California task force determines that only direct descendants of US slaves will receive reparations
LifeInternational1 min read
  • After a six-hour debate on Tuesday, March 29, the California task force voted to limit the eligibility of who will receive reparations.
  • Under the new proposal, lineage — not race — will determine who is eligible.

After a six-hour debate Tuesday, a California reparations task force determined that only Californians who are direct descendants of enslaved people in the United States would be eligible for a forthcoming reparations package.

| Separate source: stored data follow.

Calculated properties

| formula | space group | case | method | remark | result | experiment |
|---|---|---|---|---|---|---|
| orthorhombic Nb3W2Tl | Cmcm | - | DFT-r2SCAN | - | cell volume per atom 19 A^3/atom | - |
| CaAuSb | P63/mmc | - | DFT-r2SCAN | - | magnetic moment 0.0 μ_B/atom | - |
| ilmenite-type CuVO3 | R-3 | - | r2SCAN+U | - | magnetic moment 0.0 μ_B/atom | - |
| orthorhombic Cu2CdSnTe2Se2 | Fmm2 | - | DFT-HSE06 | - | calculated VBM–CBM gap 0.5 eV | - |
| CrB | Cmcm | - | DFT-r2SCAN | - | cell volume per atom 8 A^3/atom | volume 8.55 Å³/atom (diffraction) |
| orthorhombic Zr4BN | Imma | (0 0 1) facet | DFT-PBEsol | - | surface energy 1.9 J/m^2 | - |
| tetragonal Ba3Cu2In2O5Se2 | I4/mmm | (1 0 1) facet | DFT-r2SCAN | may be polar | surface energy 0.8 J/m^2 | - |
| monoclinic Tl8Ru8O27 | C2 | - | r2SCAN+U | - | ΔHf -1.0 eV per atom | - |
| rhombohedral Ca5Ir2ICl | R3m | - | DFT-r2SCAN | - | G 13 GPa; modulus of elasticity 34 GPa | - |
| As15NF80 | P-6m2 | - | rev-vdW-DF2 | - | magnetic moment 0.0 μ_B/atom | - |
| orthorhombic LuSeCl | Pmmn | - | a fit to the RPA's screening (on r2SCAN's bands) | - | range-separation parameter μ 1.24 Å⁻¹ | - |
| monoclinic CaScAl3O7 | Cc | - | DFT-HSE06 | - | n-type Fermi surface complexity factor Nv*K* from HSE06 1; me* (HSE06, lightest direction) 0.46 m_e; largest principal electron effective mass (HSE06) 0.53 m_e; HSE06 minimum direct CB1–CB2 splitting near the CBM 0.96 eV; assured electron complexity factor (HSE06) 1; assured electron DOS mass mde calculated with the HSE06 hybrid functional 0.49 m_e | - |
| tetragonal Sc13Zr2N16 | I4/mmm | (1 0 0) facet, slab: large | learned potential, on a structure that it relaxed and DFT didn't | - | O adsorption energy from a machine-learned potential (geometry optimized with that potential, not DFT) 0.84 eV | - |
| Lu15CuTi16O56 | C2/m | - | DFT-r2SCAN | - | magnetic moment 0.0 μ_B/atom | - |
| CaPbAlNbO6 | R3 | - | DFT-r2SCAN | - | mass per unit volume 6.61 g/cc; signed distance to the hull of all other phases (positive above) 43 meV/atom; cohesive energy 5.98 eV per atom | - |
| hexagonal YHfRe3Os | P6_3mc | (0001) facet | DFT-r2SCAN | - | surface energy 2.6 J/m^2 | - |
| orthorhombic CuAlTe2 | Pna2_1 | - | r2SCAN+rVV10 | - | magnetic moment 0.0 μ_B/atom | - |
| YAM (Y4Al2O9) | - | - | an estimate of Ce³⁺'s light (r2SCAN+U ΔSCF and a learned potential's force constants, scaled to measurement) | - | estimated Ce³⁺ 5d→4f emission energy 2.96 eV | - |
| Fe7GaAl4 | P-3m1 | - | DFT-r2SCAN | - | magnetic moment 1.4 μ_B/atom | - |
| monoclinic Mg8Cd16Zn7PdO32 | C2/m | (1 1 0) facet | DFT-r2SCAN | - | surface energy 0.8 J/m^2 | - |
| hexagonal ordered MgTe0.0625Se0.75S0.1875 | P6_3/mmc | (11-20) facet | DFT-r2SCAN | - | surface energy 0.8 J/m^2 | - |
| orthorhombic ZnInAlO4 | Cmcm | - | DFT-HSE06 | - | calculated minimum direct band gap 3.53 eV; mass per unit volume 5.59 g/cc; signed distance to the hull of all other phases (positive above) 94 meV/atom | - |
| Li3Rh4AgCd4Sn4 | P-42m | - | r2SCAN+rVV10 | - | G 33 GPa; modulus of elasticity 89 GPa | - |
| Ca2Sc5O9 | C2/m | (311) surface | DFT-r2SCAN | - | surface energy 1.4 J/m^2 | - |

The nine-member task force, five of whom were appointed by California Governor Gavin Newsom in 2021, voted 5-4 in favor of determining eligibility for reparations based on the lineage of "an individual being an African American descendant of a chattel enslaved person or the descendant of a free Black person living in the US prior to the end of the 19th century," the motion said. The eligibility will be tied to former enslaved and free Black persons living in the US during the 19th century, which can be traced through US census records.

Two of the task force members were appointed by the California Senate and two others were appointed by the California Assembly.

In 2020, Newsom signed a bill, AB 3121, which established a two-year plan to create a task force to study and develop reparations plan recommendations for the descendants of slavery.

The task force — comprised of politicians and economists — is expected to release a reparations proposal, including individual payouts and an apology, sometime in June 2023.

Under the initial plan, Black Americans from all backgrounds were eligible to receive reparations. Now, Black immigrants and their descendants will not be eligible. According to Black Alliance for Just Immigration, that will exclude roughly 178,000 people in California.

While California joined the US under the Compromise of 1850 — never having slavery as an institution or economic vehicle — it did have a fugitive slave law that kept persons in bondage so long as they were transported back to a southern state that had slavery as an institution.

California is the only state in the nation that has passed a US slavery reparations study bill.